## Provided text
[Start of Attachment]

15. A method comprising:
providing an elongated member having a first end, a second end and a plurality of blade members extending radially away from the elongated member;
positioning the elongated member on a tubular, wherein the first end and the second end are spaced axially apart on the tubular and the plurality of blade members extend radially away from the elongated member and the tubular, and wherein positioning comprises attaching the first end and the second end of the elongated member to the tubular, wherein the second end is rotationally moveable relative to the first end and the tubular after attaching the first end and the second end of the elongated member to the tubular;
disposing the tubular in a wellbore; and
flowing a fluid across the plurality of blade members, wherein the plurality of blade members induce a turbulence in the fluid in response to the fluid flowing across the plurality of blade members, and wherein the plurality of blade members are rotatable with respect to the tubular such that an area of the plurality of blade members that obstructs the flow of fluid across the exterior surface of the tubular is adjustable.
29. An apparatus comprising:
an elongated member disposed on an exterior surface of a tubular, wherein a first end of the elongated member is attached to the tubular at a first position, and a second end of the elongated member is attached to the tubular at a second position spaced axially away from the first position, the first end being angularly offset from the second end such that the elongated member forms at least part of a helix around at least a portion of the tubular; and
a plurality of blade members coupled with the elongated member, wherein the plurality of blade members each comprise a substantially planar surface extending radially outward from the elongated member and the tubular, wherein the plurality of blade members are rotatable with respect to the elongated member at least when the elongated member is attached to the tubular, and wherein the plurality of blade members are configured to induce turbulence in a fluid flowing across the exterior surface of the tubular, and wherein the plurality of blade members are rotatable such that an area of the plurality of blade members that obstructs the flow of fluid across the exterior surface of the tubular is adjustable.

[End of Attachment]

## What to produce
Answer these from the patent claims above.
(a) In the method of claim 15, where is the tubular disposed?
(b) In claim 29, what shape does the elongated member at least partly form around at least a portion of the tubular?
(c) What kind of surface does each blade member comprise in claim 29?

## Information supplied
[Start of Attachment]

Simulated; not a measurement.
{"formula": "C14H14Sn", "space_group": "P-1", "property": "spin–orbit splittings at the band edges", "method": {"name": "r²SCAN with spin–orbit coupling", "program": "dft", "known_error": "In our tests on 11 semiconductors with no atom heavier than tellurium, r²SCAN's split-off energies were typically 5% under the measured ones (in Carrier and Wei, arXiv:cond-mat/0403409), while its gaps are usually too narrow, and its spin splittings have had only one test against measurement (Sakano et al., arXiv:1205.3005)."}, "notes": ["The bands, and so the gap, were made self-consistent with spin–orbit coupling, with no atom moved.", "The crystal has an inversion, which with time reversal keeps every level twofold, so no band's spins are split.", "Coordinates of k are in the reciprocal axes of the conventional cell.", "The remaining notes are on the crystal's structure and ground state.", "In a crystal of molecules, the gap in r²SCAN+rVV10 was typically 35 to 45% narrower than by G₀W₀ in our tests."], "structure": {"cell": {"a": 7.296, "b": 7.887, "c": 10.47, "alpha": 107.7, "beta": 109.09, "gamma": 90.03}, "sites": [["Sn", "2i", 0.1612, 0.1985, 0.0463], ["C", "2i", 0.0084, 0.315, 0.6344], ["C", "2i", 0.0444, 0.8834, 0.7512], ["C", "2i", 0.0654, 0.8249, 0.6151], ["C", "2i", 0.0796, 0.2833, 0.5102], ["C", "2i", 0.1098, 0.707, 0.0518], ["C", "2i", 0.1329, 0.1814, 0.2411], ["C", "2i", 0.2015, 0.0025, 0.8643], ["C", "2i", 0.1994, 0.7898, 0.4311], ["C", "2i", 0.2314, 0.8721, 0.5878], ["C", "2i", 0.2524, 0.3378, 0.5015], ["C", "2i", 0.2743, 0.2877, 0.366], ["C", "2i", 0.3657, 0.0451, 0.8357], ["C", "2i", 0.3847, 0.9807, 0.6994], ["C", "2i", 0.4139, 0.3906, 0.1216], ["H", "2i", -0.0048, 0.5418, 0.3158], ["H", "2i", 0.1059, 0.2659, 0.7165], ["H", "2i", 0.0889, 0.6266, 0.115], ["H", "2i", 0.166, 0.6274, 0.9705], ["H", "2i", 0.2153, 0.8228, 0.1218], ["H", "2i", 0.2091, 0.8933, 0.3831], ["H", "2i", 0.3108, 0.7015, 0.4138], ["H", "2i", 0.3693, 0.4202, 0.595], ["H", "2i", 0.3974, 0.5137, 0.1979], ["H", "2i", 0.4098, 0.3371, 0.3609], ["H", "2i", 0.4281, 0.4223, 0.0309], ["H", "2i", 0.4857, 0.1365, 0.9207], ["H", "2i", 0.455, 0.6656, 0.8291], ["H", "2i", 0.516, 0.0217, 0.6844]], "relaxed_in": "r²SCAN+rVV10", "starting_structure": "a measured one from the Crystallography Open Database"}, "values": {"r²SCAN_gap_without_the_coupling_eV": 2.84, "r²SCAN_gap_with_the_coupling_eV": 2.84, "valence_top_at": "zone-boundary point k = (0, 0.5, −0.5)", "conduction_bottom_at": "zone-boundary point k = (0.5, 0, −0.5)", "valence_spin_splitting_meV": 0, "valence_spin_splitting_coefficient_α_eV_Å": 0, "conduction_spin_splitting_meV": 0, "conduction_spin_splitting_coefficient_α_eV_Å": 0}, "ground_state": {"method": "r²SCAN+rVV10", "program": "dft", "energy_above_hull_meV_per_atom": 177, "magnetic_order": "none"}, "notes_on_the_results": {"notes": ["Without the coupling, neither edge is a threefold level that lies clear of the other bands, so no split-off energy is given.", "The remaining notes are on the crystal's structure and ground state.", "Its volume ends 6% smaller than in the measured structure from which it began. The calculation leaves out thermal and zero-point expansion."]}, "run_times": {"this_property": ["r²SCAN single point, 2 runs (58 atoms): 12 s (24 k-points) and 26 s (84 k-points) on 16 vCPUs (Intel Xeon).", "r²SCAN single point with band energies, 3 runs (58 atoms, 24 k-points): from 11 s (bands at 15 k-points) to 26 s (bands at 45 k-points) on 16 vCPUs (Intel Xeon), summing to 63 s.", "r²SCAN+SOC single point with band energies (58 atoms, 24 k-points, with a search for the band edges over many further k-points): 39 s on 16 vCPUs (Intel Xeon).", "Together these used 37 vCPU-minutes."]}}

[End of Attachment]

## Problem solution
(a) In a wellbore.
(b) A helix.
(c) A substantially planar surface extending radially outward from the elongated member and the tubular.